Potential difference and power
What "voltage" really means
- A 240 V supply is dangerous; a 1.5 V cell is harmless.
- The difference is the energy each coulomb of charge carries.
- That energy-per-charge is the potential difference.
Potential difference
- p.d. is the energy transferred per unit charge: $V = \dfrac{W}{Q}$.
- Unit: the volt, $1\ \text{V} = 1\ \dfrac{\text{J}}{\text{C}}$.
Potential difference is the energy transferred per unit:
$V = \dfrac{W}{Q}$ — energy per unit charge, in joules per coulomb (volts).
One volt equals one joule per ____.
$1\ \text{V} = 1\ \dfrac{\text{J}}{\text{C}}$ — one joule of energy moved per coulomb of charge.
e.m.f. vs p.d.
- e.m.f. = energy a source gives to each coulomb.
- p.d. = energy a coulomb gives up to a component. Same unit, opposite roles.
Both e.m.f. and potential difference are measured in volts.
Yes — both are energy per unit charge (J/C).
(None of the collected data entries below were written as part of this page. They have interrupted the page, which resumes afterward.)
| Crystal | Symmetry | Method | Spin-orbit-induced spin splitting in the valence band [meV] |
|---|---|---|---|
| C14H12CdN6O2Zn2 | P21/c | ML-r2SCAN + spin-orbit coupling | 0.00 |
| Sr2GaGeAs | P21/m | ML-r2SCAN + spin-orbit coupling | 0.00 |
| rubidium lithium thallium oxide (Rb2Li3TlO4) | P21/c | ML-r2SCAN + spin-orbit coupling | 0.00 |
| ZnGaAlTe2Se2 | C2 | ML-r2SCAN + spin-orbit coupling | 0.30 |
| Li4FeH6 | R-3c | ML-r2SCAN + spin-orbit coupling | 0.00 |
| lanthanum rhodium chloride (La6RhCl11) | C2/m | ML-r2SCAN + spin-orbit coupling | 0.00 |
| NaAgGeI4 | Imma | ML-r2SCAN + spin-orbit coupling | 0.00 |
| SrAg2GeS4 | I222 | ML-r2SCAN + spin-orbit coupling | 0.00 |
| SrSi(AsO4)2 | C2/m | ML-r2SCAN + spin-orbit coupling | 0.00 |
| Ca2NBr (calcium nitride bromide) | R-3m | ML-r2SCAN + spin-orbit coupling | 0.00 |
| NaCeIn2Br3Cl3 | R3 | ML-r2SCAN + spin-orbit coupling | 5.99 |
| thallium yttrium bromide (Tl3YBr6) | C2 | ML-r2SCAN + spin-orbit coupling | 9.80 |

| crystal | space group | case | theory | remark | result |
|---|---|---|---|---|---|
| In/CdZnTe2(001) | - | - | ML-DFT-r2SCAN | - | interface energy 0.05 J/m² |
| Sr2SiO4(001) slab | Fddd | from the bulk band edges | ML-DFT-HSE06 | - | ionization potential 7.03 eV |
| Y5SeS4 | C2/m | - | ML-DFT-r2SCAN | - | resistivity at 300 K 38.5 μΩ cm |
| MgP2 | P43212 | Sb_P | ML-DD-RSH-CAM | further charges may be stable | transition level above valence band (+1/0) 0.32 eV |
| amorphous P17Sb8S75 | - | - | ML-DFT-r2SCAN | a learned potential made the glass | static dielectric constant 8.4 |
| K4InY3O8 | R-3m | - | ML-DFT-r2SCAN | - | hole mass 2.52 m_e |
| ZnS1−xSex (x = 0.875)–MgSe heterointerface, (001) orientation, at the in-plane lattice constant of GaAs | - | - | ML-HSE06+SOC | this method failed a lab check | hole barrier from the first layer into the second 0.74 eV |
| PbSe | Fm-3m | Tl_Pb | ML-DD-RSH-CAM | further charges may be stable | transition level above valence band (0/-1) 0.00 eV |
| Ga6Sb3P3S17(1-11) slab | P-1 | from the bulk band edges | ML-r²SCAN+rVV10 | - | ionization potential 6.10 eV |
| V3Si/ZnO(000-1) | - | - | ML-DFT-r2SCAN | - | interface energy -1.26 J/m² |
| SrMoO4(001) slab | I41/a | - | ML-DFT-r2SCAN | - | surface energy 0.53 J/m² |
| Im-3m Na(110) contact to Pnnm In4Te3(010) | - | - | ML-r²SCAN+rVV10 with HSE06 band edges | this method failed a lab check | electron barrier -0.08 eV |
| Sr8ScAl3P12O44 | P4nc | - | ML-r²SCAN+U | - | mean electron mass 2.06 electron masses |
| V(110) in contact with MnP-type PtSi(111) | - | - | ML-r²SCAN+rVV10 | this method failed a lab check | work of separation 4.25 J/m² |
| a-Cu-W-Al (42 at.% W and 13 at.% Al, balance Cu) | - | - | ML-DFT-r2SCAN | a learned potential made the glass | density 12.98 g/cm³ |
| Er3O2F5 | Pnma | - | ML-DFT-r2SCAN | - | static permittivity 11.9 |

The difference is whether energy is given to, or taken from, the charge.
Electrical power
- Combining $V = \dfrac{W}{Q}$ and $I = \dfrac{Q}{t}$ gives $P = VI$.
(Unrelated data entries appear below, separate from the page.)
# Approximate values from a learned model for known or invented materials

ML-r2SCAN meta-GGA predicts that BiHo3Te6 (P21/m) (remark: without LO-TO splitting) has an ω_max(Γ) of 159 cm^-1.

ML-r²SCANh predicts that YBiCl6 (R3) (remark: without LO-TO splitting) has an ω_max(Γ) of 302 cm^-1.

ML-r²SCAN+rVV10 predicts that ordered Hg0.5Cd0.5O (P-4m2) (remark: without LO-TO splitting) has an ω_max(Γ) of 481 cm^-1.

ML-r2SCAN meta-GGA gives Ho(OH)2Cl (P21/m) (remark: without LO-TO splitting) an ω_max(Γ) of 3775 cm^-1.

ML-r²SCAN+U+rVV10 predicts that CoCr5O12 (R-3c) (remark: without LO-TO splitting) has an ω_max(Γ) of 747 cm^-1.

ML-r²SCAN+rVV10 predicts that Sc3In3Ag2S10 (P-42m) (remark: without LO-TO splitting) has an ω_max(Γ) of 385 cm^-1.

ML-r²SCAN+rVV10 gives ordered In0.5Ga0.5Se0.5S0.5 (P3m1) (remark: without LO-TO splitting) an ω_max(Γ) of 312 cm^-1.

ML-r²SCAN+rVV10 gives PbCrSe4 (P2/m) (remark: without LO-TO splitting) an ω_max(Γ) of 246 cm^-1.

ML-r2SCAN meta-GGA predicts that Al2GaSn9Pt3 (R-3) (remark: without LO-TO splitting) has an ω_max(Γ) of 256 cm^-1.

ML-r²SCAN+rVV10 predicts that Mg4ZrN4 (Cm) (remark: without LO-TO splitting) has an ω_max(Γ) of 731 cm^-1.

ML-r²SCANh predicts that CaAl2HfO6 (Pmn21) (remark: without LO-TO splitting) has an ω_max(Γ) of 806 cm^-1.

ML-r2SCAN meta-GGA gives BeCrSeN3O (Cc) (remark: without LO-TO splitting) an ω_max(Γ) of 1423 cm^-1.

ML-r2SCAN meta-GGA gives TiTa2O3 (Immm) (remark: without LO-TO splitting) an ω_max(Γ) of 589 cm^-1.

ML-r2SCAN meta-GGA gives Ba7Rh(SrTa3)6 (R-3) (remark: without LO-TO splitting) an ω_max(Γ) of 232 cm^-1.

ML-r2SCAN meta-GGA predicts that Cs2MgF4 (Pnma) (remark: without LO-TO splitting) has an ω_max(Γ) of 596 cm^-1.

ML-r2SCAN meta-GGA predicts that Lu5ZnAs3 (P63/mcm) (remark: without LO-TO splitting) has an ω_max(Γ) of 210 cm^-1.

ML-r2SCAN meta-GGA gives Ba3SmAl3H3Cl15 (P21) (remark: without LO-TO splitting) an ω_max(Γ) of 1497 cm^-1.

ML-r2SCAN meta-GGA gives Sr4MgCuW6O24 (P-1) (remark: without LO-TO splitting) an ω_max(Γ) of 939 cm^-1.

ML-r2SCAN meta-GGA gives Sc2Si2O7 (Fd-3m) (remark: without LO-TO splitting) an ω_max(Γ) of 870 cm^-1.

ML-HSE06 hybrid DFT gives BaCaNI (R3m) (remark: without LO-TO splitting) an ω_max(Γ) of 407 cm^-1.

ML-r2SCAN meta-GGA gives CdMg2O3 (R-3) (remark: without LO-TO splitting) an ω_max(Γ) of 563 cm^-1.

ML-r²SCAN+rVV10 predicts that SrCaLiBi2 (Cmc21) (remark: without LO-TO splitting) has an ω_max(Γ) of 305 cm^-1.

ML-r²SCANh predicts that Cs2TeO3 (P321) (remark: without LO-TO splitting) has an ω_max(Γ) of 778 cm^-1.

ML-r2SCAN meta-GGA gives CaZn2TeO6 (R3) (remark: without LO-TO splitting) an ω_max(Γ) of 710 cm^-1.

ML-r²SCAN+U predicts that HgAgNiF6 (P21/c) (remark: without LO-TO splitting) has an ω_max(Γ) of 479 cm^-1.

ML-r²SCANh gives CuBS2 (P-4m2) (remark: without LO-TO splitting) an ω_max(Γ) of 697 cm^-1.

ML-r²SCAN+rVV10 gives ZnGaAlSe4 (I-4) (remark: without LO-TO splitting) an ω_max(Γ) of 363 cm^-1.

ML-r2SCAN meta-GGA gives LaFe4P12 (Im-3) (remark: without LO-TO splitting) an ω_max(Γ) of 424 cm^-1.

ML-r²SCAN+rVV10 predicts that TeV2O8 (P-3m1) (remark: without LO-TO splitting) has an ω_max(Γ) of 1046 cm^-1.

ML-PBE0 gives ZnScAlO4 (Imma) (remark: without LO-TO splitting) an ω_max(Γ) of 709 cm^-1.

ML-r2SCAN meta-GGA predicts that Rb7AgSe4S4 (P422) (remark: without LO-TO splitting) has an ω_max(Γ) of 357 cm^-1.

ML-r2SCAN meta-GGA gives AgSnIrS4 (Imma) (remark: without LO-TO splitting) an ω_max(Γ) of 382 cm^-1.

- Energy transferred in a time is $E = Pt$.
A device runs at $12\ \text{V}$ and draws $2.0\ \text{A}$. What is its power?
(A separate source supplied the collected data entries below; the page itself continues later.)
Estimates, from a fitted model

For each compound: ML-estimated Debye temperature [kelvin]; ML-estimated coefficient of thermal expansion [10⁻⁶ K⁻¹]; ML-estimated thermal conductivity [W/(m K)]; ML-estimated Youngs modulus [gigapascals]; ML-estimated melting point [K]
LaGeRh4: 301 10 14.8 174 1900
BaTl2GeS4: 168 17 0.61 33.0 1100
Hf4Ge6Ir7: 295 9 5.1 260 2200
Nb2S: 368 9 7.4 188 2000
HfV2Sn4: 268 12 2.30 148 1400
EuNiSi3: 403 12 19.8 162 1500
Tb3TiCo3SiN3: 425 10 6.8 221 1900
NiO5SrY2: 420 11 2.83 184 2300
Compound  Symmetry  Functional  Hyperbolic window width [eV]
monoclinic Li4Al7Ir6Pt6  P2/m  ML-r2SCAN  0.00
monoclinic Zr5Sc2Zn6GaPt3  Pm  ML-r2SCAN  0.00
monoclinic In8RuBa2  C2/m  ML-r2SCAN  0.00
tetragonal Hf6Mg15Mn2Cr4Cd  P4/mmm  ML-r2SCAN  0.00
tetragonal Ti3VMg2  P4/mmm  ML-r2SCAN  0.00
rhombohedral La4Ru2CSn  R-3m  ML-r2SCAN  0.00
orthorhombic MgNiIrPt  Pmmm  ML-r2SCAN  0.00
tetragonal Rh2Ga2Bi  I4/mmm  ML-r2SCAN  0.00
PtSnAu  Pmma  ML-r2SCAN  0.00
orthorhombic V6Nb5Ge  Cmmm  ML-r2SCAN  0.00
monoclinic Zr2ScC2  C2/m  ML-r2SCAN  0.00
Ca2Ti3CoNi4GeOs3  P4/nmm  ML-r2SCAN  0.00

# Neural-network predictions for materials that may not exist (not calculations)

## Zr2Au3Al2 (space group C2/m), (101) facet
ML-RPBE results
surface energy: 1.3 J/m²

## Ge2Te2SeS (space group C2), (021) facet
ML-r²SCAN+rVV10 results
surface energy: 0.4 J/m²

## La2AsO (space group P4/nmm), (201) surface
ML-r2SCAN meta-GGA results
surface energy: 0.8 J/m²

## C18H30N4O8S2 (space group P-1), (001) surface
ML-r²SCAN+rVV10 results
surface energy: 0.2 J/m²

Output of a DFT surrogate (not calculations)

compound, space group, theory, reflectivity at 550 nm [%]
Hf5CuPb3, P63/mcm, ML-DFT-r2SCAN, 48.2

| formula | space group | theory | remark | result |
|---|---|---|---|---|
| Ce5CO4 | I4/m | ML-r2SCAN | - | energy of formation -2.56 eV/atom |
| monoclinic Zn3Ni15Bi6As14 | Cm | ML-r2SCAN+rVV10 | - | estimated band gap 0.00 eV |
| PtGe2 on Si(110) | - | ML-r2SCAN with HSE06 band edges | this method failed a lab check | electron barrier 0.73 eV |
| triclinic Mg46N31H3 | P1 | ML-HSE06 | - | electronic permittivity 4.84 |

$P = VI = 12 \times 2.0 = 24\ \text{W}$.
Three forms of power
- With Ohm's law ($V = IR$): $P = VI = I^{2}R = \dfrac{V^{2}}{R}$.
- Choose the form that uses the quantities you already know.
Which form of electrical power uses only the voltage and the resistance?
$P = \dfrac{V^{2}}{R}$ needs only $V$ and $R$ — handy when you do not know the current.
A $100\ \text{W}$ lamp is on for $60\ \text{s}$. How much energy does it transfer?
$E = Pt = 100 \times 60 = 6000\ \text{J}$.
You've got it
- p.d. is energy per charge: $V = \dfrac{W}{Q}$ (volt = joule per coulomb)
- e.m.f. is energy given to charge by the source; p.d. is energy given up by charge
- power $P = VI = I^{2}R = \dfrac{V^{2}}{R}$; energy $E = Pt$